Given text.

Mmmmm, Red Rice! (WHB#344: annatto)

summary: SAVEUR magazine’s Red Rice with Guam-Style Chicken Pork is delicious; information about annatto (aka achiote) and Weekend Herb Blogging; a rant about the food we can and cannot get; there IS enough food for everyone; (click on image to see larger views and more photos)

Weekend Herb Blogging (WHB) #344:
annatto (Bixa orellana)

red rice And SAVEUR magazine comes through again!

In this year’s June/July (#148) issue, there is an article designed to make Torontonians alternately green with envy and red with rage. It’s about the streetfood available in Portland, Oregon. They can get just about anything from a food truck!

Burmeister drove me to a small pod with a cart called PDX 671: The name combines the Portland airport code with the area code for Guam. The young couple that runs the cart, Edward and Marie Sablan, are from the tiny island in the south Pacific. When we arrived, Edward was tending marinated chicken and short ribs on a smoking grill while his young son and daughter ran around the picnic tables. Inside their 16-by-8 feet cart, which looks not unlike a restaurant kitchen, Marie was serving up orders of annatto-tinged, smoky tasting red rice; titiya, the coconut milk—enriched flatbreads that are central to Guam’s indigenous Chamorro cuisine; kelaguen mannok, a salad of chopped grilled chicken with lots of freshly grated coconut, lemon juice, onions, and hot peppers. “This is our fiesta food,” Edward told me, a mix of Filipino, Japanese, and Spanish influences. “It’s what my family cooks, and what our friends from Guam prepare when we get together.” I had never come across any of these dishes before, anywhere in America.

-Dana Bowen, Food of the People: Portland’s Food Cart Revolution, SAVEUR magazine #148 (June/July 2012)

Activity list.
**a.** According to the red rice post, what was Edward tending on the smoking grill when the visitors arrived?
**b.** Check each statement against the red rice post, answering yes if it agrees and no if it does not, and quote the deciding words: (i) The article about Portland streetfood is in issue #148 of the magazine. (ii) Kelaguen mannok is a kind of flatbread. (iii) Dana Bowen had already come across these dishes elsewhere in America.
**c.** Using the red rice post, explain in one or two sentences how the cart's name, PDX 671, is made up.

Data records.
r2SCAN meta-GGA run on amorphous InGaZnO4 (cooled at 3 K/ps), Ga atom (bonded to 5 O; 3.75 Å from the defect) at interstitial H (charge -1; as a hydroxyl; nearest metals Ga at 2.2 Å, In at 2.5 Å, Zn at 2.6 Å, Ga at 2.7 Å and Ga at 2.8 Å) (remark: such values missed their lab check; a learned potential made the glass; it may ionize in a larger cell; metals trap two of the electrons, and in HSE06 such forms are almost never as stable as charge +1; includes a lasting rearrangement of the glass) finished: ⁷¹Ga NMR quadrupolar coupling parameter C_Q = -15.5 MHz, asymmetry parameter of the nuclear quadrupole interaction = 0.61
HSE06 on r2SCAN geometries run on Ga2O3 in the amorphous phase, Ga atom (bonded to 5 O; 3.48 Å from the defect) at an O vacancy holding two H (charge +2; as one H on metal and a hydroxyl; the missing O was bonded to 3 Ga; nearest metals Ga at 1.8 Å, Ga at 1.9 Å, Ga at 2.4 Å, Ga at 3.1 Å and Ga at 3.5 Å) (remark: such values missed their lab check; a learned potential made the glass) finished: ⁷¹Ga NMR quadrupolar coupling parameter C_Q = -17.2 MHz
HSE06 on r2SCAN geometries run on a-InGaZnO (In:Ga:Zn = 1:3:2), Ga atom (bonded to 4 O; 3.27 Å from the defect) at an O vacancy (charge +2; the missing O was bonded to 1 In, 1 Ga and 2 Zn; nearest metals In at 2.4 Å, Zn at 2.5 Å, Zn at 2.8 Å, Ga at 3.0 Å and Ga at 3.3 Å) (remark: such values missed their lab check; a learned potential made the glass) finished: ⁷¹Ga NMR quadrupolar coupling parameter C_Q = 14.2 MHz
HSE06 on r2SCAN geometries run on indium gallium oxide (amorphous, 1 In per 5 Ga), Ga atom (bonded to 4 O; 3.23 Å from the defect) at an O vacancy holding one H (charge +1; as H on metal; the missing O was bonded to 3 Ga; nearest metals Ga at 1.8 Å, Ga at 2.2 Å, Ga at 2.3 Å, Ga at 2.8 Å and Ga at 3.4 Å) (remark: such values missed their lab check; a learned potential made the glass) finished: ⁷¹Ga NMR quadrupolar coupling parameter C_Q = 19.2 MHz
r2SCAN meta-GGA run on amorphous In-Ga-Zn oxide (In:Ga:Zn = 2:2:1), Ga atom (bonded to 4 O; 2.78 Å from the defect) at interstitial H (charge -1; as H on metal; nearest metals In at 1.8 Å, In at 2.0 Å, Ga at 2.8 Å, In at 3.1 Å and Zn at 3.2 Å) (remark: such values missed their lab check; a learned potential made the glass; usually not the lowest form at this charge; the sign means little, as η is near 1) finished: ⁷¹Ga NMR quadrupolar coupling parameter C_Q = 8.6 MHz, asymmetry parameter of the nuclear quadrupole interaction = 0.98
LAK on r2SCAN geometries run on amorphous In-Ga-Zn oxide (In:Ga:Zn = 3:1:2), Ga atom (bonded to 4 O; 3.00 Å from the defect) at interstitial H (charge +1; as a hydroxyl; nearest metals In at 2.6 Å, In at 2.7 Å, In at 2.7 Å, Zn at 2.9 Å and Ga at 3.0 Å) (remark: such values missed their lab check; a learned potential made the glass; the structure isn't a minimum in HSE06) finished: ⁷¹Ga NMR quadrupolar coupling parameter C_Q = -12.2 MHz
LAK on r2SCAN geometries run on a-InGaZnO (In:Ga:Zn = 1:2:1), Ga atom (bonded to 4 O; to 5 O without the defect; 2.16 Å from the defect) at an O vacancy (charge +2; the missing O was bonded to 1 In and 2 Ga; nearest metals In at 1.8 Å, Ga at 1.9 Å, Ga at 2.2 Å, Ga at 3.5 Å and Zn at 3.7 Å) (remark: such values missed their lab check; a learned potential made the glass; includes a lasting rearrangement of the glass) finished: ⁷¹Ga NMR quadrupolar coupling parameter C_Q = -11.0 MHz
LAK on r2SCAN geometries run on a-InGaZnO (In:Ga:Zn = 2:1:1), Ga atom (bonded to 5 O; 3.48 Å from the defect) at interstitial H (charge +1; as a hydroxyl; nearest metals In at 2.6 Å, Ga at 2.6 Å, In at 2.7 Å, Ga at 2.8 Å and In at 2.8 Å) (remark: such values missed their lab check; a learned potential made the glass) finished: ⁷¹Ga NMR quadrupolar coupling parameter C_Q = -8.0 MHz
HSE06 on r2SCAN geometries run on gallium zinc oxide (amorphous, 5 Ga per 1 Zn), Ga atom (with a share of the trapped electrons; neighbours O at 1.90, 1.92 and 1.93 Å; nearest metal Ga at 2.45 Å; 1.87 Å from the defect) at an O vacancy (charge 0; the missing O was bonded to 3 Ga; nearest metals Ga at 1.5 Å, Ga at 1.9 Å, Ga at 2.5 Å, Ga at 3.1 Å and Ga at 3.5 Å) (remark: such values missed their lab check; a learned potential made the glass) finished: ⁷¹Ga NMR quadrupolar coupling parameter C_Q = -28.9 MHz, asymmetry parameter of the nuclear quadrupole interaction = 0.79
r2SCAN meta-GGA run on a-InGaZnO (In:Ga:Zn = 2:3:1), Ga atom (bonded to 5 O; 3.97 Å from the defect) at an O vacancy holding two H (charge 0; as two H on metals; the missing O was bonded to 1 In and 2 Ga; nearest metals Ga at 1.8 Å, In at 2.1 Å, Ga at 2.5 Å, Zn at 3.3 Å and Ga at 3.4 Å) (remark: such values missed their lab check; a learned potential made the glass) finished: ⁷¹Ga NMR quadrupolar coupling parameter C_Q = 15.6 MHz, asymmetry parameter of the nuclear quadrupole interaction = 0.33
r2SCAN meta-GGA run on amorphous Ga-Zn oxide (Ga:Zn = 1:5), Ga atom (bonded to 4 O; 3.86 Å from the defect) at an O vacancy holding two H (charge +2; as one H on metal and a hydroxyl; the missing O was bonded to 4 Zn; nearest metals Zn at 2.1 Å, Zn at 2.2 Å, Zn at 2.3 Å, Zn at 2.8 Å and Zn at 3.7 Å) (remark: such values missed their lab check; a learned potential made the glass) finished: ⁷¹Ga NMR quadrupolar coupling parameter C_Q = -16.5 MHz, asymmetry parameter of the nuclear quadrupole interaction = 0.86
HSE06 on r2SCAN geometries run on amorphous In-Ga-Zn oxide (In:Ga:Zn = 1:4:1), Ga atom (bonded to 4 O; 3.60 Å from the defect) at an O vacancy (charge 0; the missing O was bonded to 3 Ga; nearest metals Ga at 1.4 Å, Ga at 1.6 Å, Ga at 2.1 Å, Ga at 2.8 Å and Ga at 3.4 Å) (remark: such values missed their lab check; a learned potential made the glass) finished: ⁷¹Ga NMR quadrupolar coupling parameter C_Q = -17.8 MHz
r2SCAN meta-GGA run on gallium zinc oxide (amorphous, 2 Ga per 1 Zn), Ga atom (bonded to 4 O at 1.80 to 1.94 Å), undefected host, quenched structure no. 2 (remark: such values missed their lab check; a learned potential made the glass) finished: ⁷¹Ga NMR quadrupolar coupling parameter C_Q = -27.7 MHz, asymmetry parameter of the nuclear quadrupole interaction = 0.79
r2SCAN meta-GGA run on indium gallium oxide (amorphous, 1 In per 2 Ga), Ga atom (bonded to 5 O; 3.31 Å from the defect) at an O vacancy holding one H (charge +1; as H on metal; the missing O was bonded to 1 In and 3 Ga; nearest metals Ga at 2.1 Å, Ga at 2.1 Å, In at 2.2 Å, Ga at 2.4 Å and Ga at 3.2 Å) (remark: such values missed their lab check; a learned potential made the glass; the sign means little, as η is near 1) finished: ⁷¹Ga NMR quadrupolar coupling parameter C_Q = 15.2 MHz, asymmetry parameter of the nuclear quadrupole interaction = 0.95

Replies.
**a.** Marinated chicken and short ribs.

**b.**
(i) Yes: "In this year’s June/July (#148) issue, there is an article"
(ii) No: "kelaguen mannok, a salad of chopped grilled chicken"
(iii) No: "I had never come across any of these dishes before, anywhere in America."

**c.** The name puts together two codes: the airport code for Portland and the area code for Guam.